Julie Boulianne as Angelina, (La Cenerentola herself) has a Ruby Keeler-style winsomeness as both the drab little kitchen slavey in Don Magnifico’s decaying mansion and then as the understatedly glamorous mystery girl at Don Ramiro’s gathering, which takes place in his well-stocked library. She seems easily to express both the heartfelt yearning of her ballad Una volta c’era un re and the vocal fireworks of the final ensemble.
Jamilyn Manning-White (Clorinda) and Karin Mushegan (Tisbe), both members of Glimmerglass’s Young American Artists Program, perform the step-sisters as a pair of cheap floozies, eager to imbibe and dispense the household’s bathtub gin. Yet another of the Young Artists, Joshua Jeremiah, gives a very strong performance as Alidoro, Don Ramiro’s tutor who first discovers Angelina and then effects her transformation.
John Tessier, in his third bel canto role with the festival, has always had a notably attractive tone and in each new part displays an even more assured and expressive handling of the musical line.

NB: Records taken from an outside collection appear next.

compound; system; theory; remark; result
thermal ALD of Ir on Ir(111) from Ir(Me-amd)(CO)2, then O2, then H2; doses: 10 Pa for 2 s then 100 Pa for 10 s then 100 Pa for 10 s, with 5 s purges, Me-amd: N,N'-dimethylacetamidinate; a mean-field microkinetic model on optB88-vdW//rev-vdW-DF2 (worse than guessing on published processes); "this model missed its lab check; the model has no sink for the precursor's carbon, so any that stays limits growth; unlimited, CVD-like growth from an endless supply of gas, with solid C favoured; the outcome rests on a by-product's vapour pressure, which is very unsure"; net per-cycle Ir growth at 400 °C 400 atoms/nm²
thermal ALD of IrSi on Si-terminated IrSi(011) (axes b < a < c) from Ir(CH2CHCH2)3, then Si3H8; doses: 10 Pa for 2 s then 100 Pa for 10 s, with 5 s purges; a mean-field microkinetic model on RPBE//rev-vdW-DF2 (worse than guessing on published processes); "this model missed its lab check; growth from the precursor alone may be false; the model has no sink for the precursor's carbon, so any that stays limits growth; no growth of IrSi; that may be false, as this functional puts deposition too far uphill; not yet steady"; "net per-cycle Ir growth at 300 °C 0.00 atoms/nm²; net per-cycle Si growth at 300 °C 0.00 atoms/nm²"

DFT results

zinc(II) oxide (ZnO) (F-43m, No. 216), uniaxial strain ∥ [001]: +3% / TM / V/N: 12.0 Å³/atom; vs measured: unstrained ZnO (P63mc): volume = 11.90 Å³/atom (293 K, diffraction)
As₂Cs₃Cu₃ (R-3m, No. 166) / DFT (PBEsol) / elastic-constant Debye temperature TD: 134.1 K
HfSi (Cmcm) / r²SCAN+SOC / enthalpy of formation: -0.86 eV/atom; vs measured: HfSi (Pnma): formation enthalpy = -142.26 kJ/mol
CuMoNbTi (F-43m, No. 216), biaxially strained by -1% in the (001) plane / optB88-vdW / calculated bandgap: 0.00 eV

DFT results

| compound | symmetry | functional | result |
|---|---|---|---|
| Sr₃GaN₃ | P6₃/m, #176 | a fit to the RPA's screening (on r²SCAN's bands) | inverse screening length μ 1.26 Å⁻¹ |
| Rh₄GaGe₃ | R3, #146 | r²SCAN+rVV10, from the Fermi surface | mean intraband plasma frequency 2.99 eV |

## Cu (copper) in #225, substitutional W-S pair (both on Cu sites), 108-site supercell, pair separation 4.55 Å, lattice-site separation 4.37 Å, 2 common host neighbors
PBEsol on rescaled r2SCAN geometries results
remark: the same calculation in r2SCAN missed its lab check on indium's pairs in Cu and Ag; the interaction reaches far, so further shells and periodic images may matter
binding energy (positive if they attract): 0.088 eV

## one Cr adatom on freestanding intact graphene with the in-plane lattice expanded by 6% biaxially
rev-vdW-DF2 on r2SCAN+rVV10 geometries results
remark: the same calculation in r2SCAN+rVV10 missed its lab check
binding energy (at its deepest site, against the free atom, positive if bound): 0.83 eV
energy relative to the free atom (at the transition state for passing through): 2.11 eV

## one K atom on free-standing monolayer 1H-MoS2 with a 21.8° tilt boundary of pentagons and heptagons, with S-S bonds
RPBE on r2SCAN+rVV10 geometries results
remark: the same calculation in r2SCAN+rVV10 missed its lab check
binding energy (at its deepest site, against the free atom, positive if bound): 2.32 eV
energy relative to the free atom (at the transition state for passing through): 4.87 eV
energy relative to an adatom on the pristine sheet (at its deepest site): -1.10 eV
energy relative to an adatom on the pristine sheet (at the transition state for passing through): 6.09 eV

## isolated Cr atom on defective free-standing ML 1T-HfSe2 (one V_Se, upper Se sublayer)
HSE06+rVV10 on r2SCAN+rVV10 geometries results
remark: the same calculation in r2SCAN+rVV10 missed its lab check
binding energy (at its deepest site, against the free atom, positive if bound): 2.47 eV
energy relative to an adatom on the pristine sheet (at its deepest site): -0.43 eV

## one Ta atom on free-standing monolayer h-BN with a single B vacancy, at 6% biaxial tension
RPBE on r2SCAN+rVV10 geometries results
remark: the same calculation in r2SCAN+rVV10 missed its lab check
binding energy (at its deepest site, against the free atom, positive if bound): 11.45 eV
energy relative to the free atom (at the transition state for passing through): -11.36 eV

## single Li atom on suspended 1H-MoS2 monolayer with three S-column vacancies surrounding a single ring
HSE06+rVV10 on r2SCAN+rVV10 geometries results
remark: the same calculation in r2SCAN+rVV10 missed its lab check
binding energy (at its deepest site, against the free atom, positive if bound): 3.14 eV
energy relative to the free atom (at the transition state for passing through): -0.65 eV
energy relative to an adatom on the pristine sheet (at its deepest site): -1.21 eV
energy relative to an adatom on the pristine sheet (at the transition state for passing through): 1.28 eV

## one Al adatom on free-standing graphene with an isolated C vacancy at a biaxial tensile strain of 2%
r2SCAN+rVV10 results
remark: this method missed its lab check
binding energy (at its deepest site, against the free atom, positive if bound): 6.18 eV
energy relative to the free atom (at the transition state for passing through): -5.62 eV
energy relative to bulk Al (at its deepest site): -2.45 eV
energy relative to bulk Al (at the transition state for passing through): -1.89 eV
energy relative to an adatom on the pristine sheet (at its deepest site): -4.94 eV
energy relative to an adatom on the pristine sheet (at the transition state for passing through): -4.38 eV

## one Al atom on free-standing monolayer 1H-MoS2 with a 21.8° tilt boundary of pentagons and heptagons, with S-S bonds
r2SCAN+rVV10 results
remark: this method missed its lab check
binding energy (at its deepest site, against the free atom, positive if bound): 4.17 eV
energy relative to bulk Al (at its deepest site): -0.43 eV
energy relative to an adatom on the pristine sheet (at its deepest site): -2.59 eV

And here is a singer who is going places: his program bio states he is to perform the role of Tonio in La Fille du Regiment at the Vienna State Opera.
Eduardo Chama is lovable as the irrepressible Don Magnifico. Keith Phares gives a well-defined performance as Dandini, the valet who gets to act the grand seigneur.
Rossini composed a cornucopia of music for the piece and it has both its staging and musical challenges, amongst an embarrassment of musical riches. There are times when the direction of the male chorus and principals lacks clarity and crispness, giving the stage a rather cluttered look.
Overall, however, this production is a happy example (like this season’s Dido and Aeneas) of a successfully updated production.